== Problem requirements ==
When a line in the entries below contains "diffraction", tally it; give the tally with nothing added.

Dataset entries
________________
{"compound": "TiWCoPt", "space_group": "Pmmm", "method": "DFT (PBEsol)", "atomic volume [Å^3/atom]": 13.8}
{"compound": "ZrZn₃", "space_group": "P6₃/mmc", "method": "DFT (PBEsol)", "atomic volume [Å^3/atom]": 15.7}
{"compound": "Mg₂HgHf₃Ti₃Ag₃", "space_group": "Cmm2", "method": "HISS+SOC", "atomic volume [Å^3/atom]": 19.2}
{"compound": "Co₅Pt₄Ni₄", "space_group": "I4/m", "method": "EAM (force field)", "atomic volume [Å^3/atom]": 11.9}
{"compound": "CsRb₃Na₂As₂", "space_group": "P3m1", "method": "DFT (r2SCAN)", "atomic volume [Å^3/atom]": 37.2}
{"compound": "Ag₂AuNTe₄", "space_group": "P4̄2₁m", "method": "r2SCAN+SOC", "atomic volume [Å^3/atom]": 26.9}
{"compound": "CdGaAsS", "space_group": "R3m", "method": "DFT (PBEsol)", "atomic volume [Å^3/atom]": 23.6}
{"compound": "Cd₂MgZnO₄", "space_group": "P1", "method": "MACE-MPA-0 (machine-learned potential)", "atomic volume [Å^3/atom]": 14.5}
{"compound": "AcLaTl₂Se₄", "space_group": "P2/m", "method": "DFT (PBEsol)", "atomic volume [Å^3/atom]": 31.9}
{"compound": "iron tetraboride", "space_group": "Pnnm", "method": "DFT (PBEsol)", "atomic volume [Å^3/atom]": 7.0, "experiment": "volume = 7.28 Å³/atom (diffraction)"}
{"compound": "scheelite scandium orthovanadate", "method": "PBEsol+U", "atomic volume [Å^3/atom]": 10.3, "experiment": "ScVO4 (I41/amd): volume = 11.72 Å³/atom (diffraction)"}
{"compound": "Be₂Cd₂STe₃", "space_group": "Pmm2", "method": "DFT (r2SCAN)", "atomic volume [Å^3/atom]": 26.1}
________________
== Response for this exercise ==
2